2.5.3 Version Stamps (Managing Conflict)
When multiple users update the same record on different servers, conflicts occur. Version Stamps help detect these.
- Content Hash: A unique string generated based on the data.
- Timestamp: The time of the update.
- Vector Clock: A sophisticated list of version numbers from all servers that allows detecting whether one update "happened before" another.
Conflict Resolution:
- Last Write Wins (LWW): The newest timestamp is kept (simple but risky).
- Application-Specific: Merging the changes (e.g., Git merge or shopping cart merger).
2.5.4 Quorum-Based Consistency
Many NoSQL systems (like Cassandra) allow you to tune your consistency using three numbers:
- N: The number of replicas (nodes where data is stored).
- W: The number of nodes that must confirm a Write was successful.
- R: The number of nodes that must respond to a Read.
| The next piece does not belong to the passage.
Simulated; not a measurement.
{"formula": "RbAgPu2Cl8", "space_group": "P2/m", "property": "refractive index and optical absorption", "method": {"name": "r²SCAN+rVV10 by independent particles, moved to HSE06's gap, without excitons, local fields, phonons or spin–orbit coupling", "program": "dft", "known_error": "We have no test on magnets, and in our tests on 54 other crystals with direct gaps over 1.2 eV, it missed the refractive index measured below the gap by 3% on average."}, "notes": ["Spin–orbit coupling, which is left out, splits a partly filled f shell, and may change the gap and this spectrum markedly.", "The onsets share the error of HSE06's gap. We have no test on such magnets, and in our tests on four magnetic dioxides of actinides HSE06 missed the measured gap by 0.3 eV on average.", "Coordinates of k are in the reciprocal axes of the conventional cell.", "The remaining notes are on the crystal's structure and ground state.", "A partly filled 5f shell has several states in r²SCAN, and a calculation can end in one that is up to 0.1 eV per atom above the lowest, with another gap and another ranking of the magnetic orders.", "r²SCAN puts the filled 5f levels of plutonium too high and the empty ones too low, so the real gap may be much wider than r²SCAN's, as it was by 1.5 to 2 eV in our tests of three dioxides.", "With spin–orbit coupling a gap in r²SCAN+rVV10 is usually too narrow, so it needn't be nearer the real one than the gap without.", "r²SCAN+rVV10 can choose the wrong magnetic order, or give one to a crystal that really has none."], "caution": "Some of these results are doubtful; see the notes after them.", "structure": {"cell": {"a": 6.715, "b": 8.653, "c": 6.223, "beta": 95.37}, "sites": [["Rb", "1a", 0, 0, 0], ["Ag", "1b", 0, 0.5, 0], ["Pu", "2l", 0.5, 0.2588, 0.5], ["Cl", "2m", 0.2744, 0, 0.599], ["Cl", "2n", 0.2702, 0.5, 0.6295], ["Cl", "4o", 0.2688, 0.2836, 0.1297]], "relaxed_in": "r²SCAN+rVV10", "starting_structure": "a calculated one from the Alexandria database"}, "values": {"refractive_index_at_long_wavelengths": 1.73, "electronic_permittivity": 2.98, "refractive_index_at_589_nm": 1.75, "refractive_index_at_589_nm_by_polarisation": {"at 41° from a": 1.69, "along b": 1.77, "at 47° from c": 1.8}, "birefringence_at_long_wavelengths": 0.095, "birefringence_at_589_nm": 0.106, "abbe_number": 40, "onset_of_direct_absorption_at_1_per_μm_eV": 3.89, "onset_above_band_gap_eV": 0.47, "onset_of_direct_absorption_at_10_per_μm_eV": 4.62, "direct_absorption_at_589_nm_per_μm": 0, "efficiency_of_an_ideal_solar_cell_0.5_μm_thick_by_direct_absorption_percent": 0.3}, "ground_state": {"method": "r²SCAN+rVV10", "program": "dft", "energy_above_hull_meV_per_atom": 99, "magnetic_order": "antiferromagnetic"}, "notes_on_the_results": {"notes": ["Every transition is moved up by 2.37 eV, which makes the least direct gap 3.46 eV, as in HSE06. The band gap in HSE06 is 3.42 eV, and without phonons nothing is absorbed between the two.", "The transition across r²SCAN+rVV10's least direct gap, at the zone-boundary point k = (0.5, 0, 0), is forbidden or nearly so: its Kane energy 2|p|²/m is under 0.01 eV. No transition at that point up to 3.0 eV higher has a mean Kane energy of 1 eV.", "Direct absorption that is under 1 per μm, but can still matter in a thick piece, begins at the least direct gap of 3.46 eV.", "Some polarisation reaches 1 per μm at 3.67 eV, and each has done so by 5.05 eV. But they don't all reach it at once until 5.31 eV.", "Up to 10 eV, the mean ε₂, smoothed by 0.1 eV, has peaks of 0.38 at 4.6 eV, 2.3 at 6.5 eV and 3.1 at 9.0 eV.", "The shift exceeds the gap that it corrects, so the strength of the absorption near the edge is uncertain. Where that absorption is strong, the index is uncertain too, even at long wavelengths. In a magnet one shift for all transitions is crude, and those within an ion's own shell, which colour many such crystals, are missing. With Pu, spin–orbit coupling could lower the edge by anything from almost nothing to about 1.2 eV, and no value from this spectrum is corrected for that. If p, d or f levels of Pu form a band edge, spin–orbit coupling mixes them, which can brighten a weak or forbidden transition, though not one that parity forbids, and can shrink the spread between polarisations. r²SCAN+rVV10 misplaces the f levels of Pu, so the transitions from or to them are unreliable.", "The remaining notes are on the crystal's structure and ground state.", "The ground state's moments on plutonium are the spins alone, without the orbital moments that spin–orbit coupling brings. The real moments on plutonium, and their order, may be quite different, or they may vanish."]}, "run_times": {"this_property": ["HSE06 single point with band energies, 2 runs (12 atoms, 24 k-points, bands at 4 k-points, spin-polarised): 5.1 to 5.8 min each on 16 vCPUs (Intel Xeon).", "PBEsol+U single point, 2 runs (12 atoms, 8 k-points, spin-polarised): 26 to 33 s each on 4 vCPUs (Intel Xeon).", "PBEsol+U search for the lowest filling of the orbitals (12 atoms, 8 k-points, spin-polarised, light settings): 56 s on 4 vCPUs (Intel Xeon).", "r²SCAN+rVV10 single point with independent-particle optics, 2 runs (12 atoms, 108 k-points, spin-polarised): 2.0 min (1 k-point for the optics, 44 empty bands) and 23 min (88 empty bands, k·p interpolation between the k-points) on 16 vCPUs (Intel Xeon).", "Together these used 9.8 vCPU-hours."]}}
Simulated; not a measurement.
{"formula": "Y5Ge0.75In2.25", "space_group": "P6_3/mcm", "property": "random alloy", "of": {"alloy": "Y5(Ge1-xInx)3", "x": 0.75}, "method": {"name": "r²SCAN on a special quasirandom cell of 64 atoms, at 0 K and without the entropy of mixing", "program": "The DFT code, and icet 4.0 for the arrangement", "known_error": "We have no test on such alloys, and in our tests on eight alloys of two metals, the mixing energy missed the measured or fitted one by 17 meV per atom on average, and by 48 in Cu–Au."}, "notes": ["Neither end member was found to have moments, and the cell was calculated without spin.", "The formation energy is relative to hcp Y (ferromagnetic in r²SCAN, unlike the real metal; the moments lower that metal by about 40 meV per Y atom), tetragonal In and diamond Ge."], "values": {"mixing_energy_meV_per_atom": 3.6, "interaction_parameter_eV_per_shared_site": 0.052, "formation_energy_eV_per_atom": -0.629, "density_g_per_cm3": 5.55, "volume_Å3_per_atom": 28.33, "volume_above_vegards_law_percent": 0.0}, "structure": {"cell": {"a": 8.886, "c": 6.628}, "sites": [["Y", "4d", "1/3", "2/3", 0], ["Y", "6g", 0.2393, 0, 0.25], [{"Ge": 0.25, "In": 0.75}, "6g", 0.5996, 0, 0.25]], "relaxed_in": "r²SCAN", "starting_structure": "one between the relaxed Y5Ge3 and Y5In3, both begun in the structure of Y5Ge3, which is a calculated one from the Materials Project"}, "ground_state": {"method": "r²SCAN", "program": "dft", "energy_above_hull_meV_per_atom": 19}, "notes_on_the_results": {"notes": ["By a learned potential, Y5In3 would distort in this structure and gain 14 meV per atom. Its energy and volume leave that out, while the alloy's cell was free to distort, so the mixing energy may be too low, and the departure from Vegard's law may be the distortion's.", "Among measured and predicted phases the hull is of Y3In2 (I4/mcm), Y2In (P6_3/mmc) and Y5Ge3 (P6_3/mcm), and lies 15 meV per atom below the end members in this structure, from which the mixing energy is taken.", "The mixing energy takes the end members on the cell's own k-points, and would be 3.8 meV per atom with them on their usual meshes. In our tests on small cells of metals, the k-points left errors of up to 4 meV per atom in the mixing energy.", "The structure is the supercell's average, in Y5Ge3's symmetry, and the atoms lie up to 0.35 Å from its sites. A learned potential took the relaxation's first steps, and DFT finished it."]}, "run_times": {"this_property": ["r²SCAN single point, 11 runs: from 9 s (16 atoms, 150 k-points, light settings) to 6.8 min (32 atoms, 75 k-points, spin-polarised, light settings) on 4 vCPUs, summing to 13 min.", "r²SCAN relaxation (16 atoms, 150 k-points, 4 steps): 14 s on 4 vCPUs (AMD EPYC 9R45).", "r²SCAN single point with band energies (16 atoms, 150 k-points, bands at 68 k-points): 26 s on 4 vCPUs (Intel Xeon 6975P-C).", "The learned potential PET-MAD, first guess at the structure, which DFT may not use (16 atoms): 14 s on 4 vCPUs (AMD EPYC).", "r²SCAN single point, 8 runs (16 atoms): from 13 s (96 k-points, light settings) to 59 s (96 k-points, spin-polarised, light settings) on 4 vCPUs (AMD EPYC), summing to 5.9 min.", "r²SCAN single point, 11 runs: from 12 s (16 atoms, 288 k-points) to 3.8 min (64 atoms, 72 k-points) on 16 vCPUs (AMD EPYC), summing to 11 min.", "r²SCAN relaxation, 2 runs: 12 s (16 atoms, 96 k-points, 4 steps) and 5.9 min (64 atoms, 32 k-points, 6 steps) on 16 vCPUs (AMD EPYC).", "r²SCAN single point with band energies (16 atoms, 150 k-points, bands at 68 k-points): 15 s on 16 vCPUs (AMD EPYC).", "The learned potential PET-MAD, relaxations of the shaken end members, with the choice of their supercell (64 atoms): 49 s on 4 vCPUs (AMD EPYC).", "icet and the learned potential PET-MAD, search for a special quasirandom structure, and its relaxation to start DFT from (64 atoms): 87 s on 4 vCPUs (AMD EPYC).", "Together these used 6.2 vCPU-hours.", "Its runs, timed or not, include those on its pure end members."]}}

The Rule: If W + R > N, you are guaranteed Strong Consistency because the read and write sets will always overlap. If W + R <= N, you have Eventual Consistency.
2.5.7 Comparative Matrix: Serialization Formats
| Feature | XML | JSON | BSON | Avro / Protobuf |
|---|---|---|---|---|
| Readability | High (Human) | High (Human) | Low (Binary) | Low (Binary) |
| Parsing Speed | Slow | Fast | Very Fast | Blazing Fast |
| Space Efficiency | Poor (Text tags) | Moderate | Good | Excellent |
| Schema Required | No (Optional XSD) | No | No | Yes |
| Use Case | Legacy APIs | REST APIs | MongoDB | Internal RPC |
2.5.8 Conflict Resolution: The Shopping Cart Problem
Imagine two servers both think you added an item to your cart.
- The Problem: If they don't sync instantly, one update might overwrite the other.
- The NoSQL Solution: Use Vector Clocks to keep both versions and ask the user to "merge" them (or merge them automatically by taking the union of both lists).